Eventually, if the binding is successfully created, data packets
coming from that lower layer anchor will be compliant and hence
forwarded.
We will next consider the impact of the above options in the design
of a SAVI solution.
2.1. Arguments against option 1: treat packets as non compliant packets
The main argument against this approach is the overall robustness of
the resulting network. The main concern that has been stated is that
a network running SAVI that implements this option may end up
disconnecting legitimate users from the network, by filtering packets
coming from them. The net result would a degraded robustness of the
network as w whole, since legitimate users would perceive this as a
network failure. There are two different causes that resulted in the
lack of state in the binding device for a legitimate address, namely,
packet loss or state loss. We will next perform an analysis for each
of them.
2.1.1. Lack of binding state due to packet loss
The DAD procedure is inherently unreliable. It consists on sending a
NSOL packet and if no NADV packet is received back, success is
assumed and the host starts using the address. In general, the lack
of response is because no other host has that particular address
configured in their interface, but it may also be the case that the
NSOL packet or the NADV packet has been lost. From the sending host
perspective there is no difference and the host assumes that it can
use the address. In other words, the default action is to allow the
host to obtain network connectivity.
It should be noted that the loss of a DAD packet has little impact on
the network performance, since address coalition is very rare and the
host assumes success in that case. By designing a SAVI solution that
would discard packets for which there is no binding, we are
diametrically changing the default behavior in this respect, since
the default would be that if the DAD packets are lost, then the node
is disconnected from the network (as its packets are filtered). What
is worse, the node has little clue of what is going wrong, since it
has successfully configured an address but it has no connectivity.
The net result is that the overall reliability of the network has
significantly decreased as the lost of a single packet would imply
that a host is disconnected from the network.
--- --- ---
Exercise requirements:
Which different all-capital abbreviations appear in the SAVI text above? List each one once, in order of first appearance.

Supplied data:
--- --- ---
polarisation pointing towards it, in eV", "methods_and_checks": ["Each is a shorted, periodic stack of one domain at 0 K, relaxed in r²SCAN+rVV10 in VASP from interfaces that the learned potential PET-MAD proposed. The other methods are single points on that structure. The electrodes are strained onto the film, by amounts and in cells that can differ between members. An alloy is one ordered arrangement. A barrier is the distance from the Fermi level to the film's band edge, extrapolated to its outermost cations along the straight line of the electrostatic potential at its middle's atoms, whose slope is the field. These ideal interfaces miss our marks against measured ones, which are rough, oxidised and full of defects. So far 46 barriers with HSE06's edges are a mean of 0.5 eV (22%) off, and their changes between electrodes 0.4 eV (92%), with 75% of signs right. In GaN the Fermi level always came out too near the valence band, by up to 1.2 eV. In our own tests, HSE06 in the whole stack differed from its edges alone by a mean of 0.14 eV, and by up to 0.5 (16%). An electrode twice as thick moved two stacks' barriers by up to 0.07 eV (3%), and Quantum ESPRESSO matched VASP's PBEsol barriers to a mean of 0.01 eV (under 1%). Faces of nearly the same energy can have very different barriers, and the search can miss a lower one. In 19 cases that were searched again, 17 ended within 0.04 J/m² and about 0.2 eV (11%) in their barriers. Two, on NbN and TaC, differed by 0.5 and 0.9 J/m², the first with a barrier 0.8 eV (24%) away. Between HfO₂, Hf₀.₅Zr₀.₅O₂ and ZrO₂ on one electrode, beyond the usual shift between those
--- --- ---
Response to the exercise:
SAVI, DAD, NSOL, NADV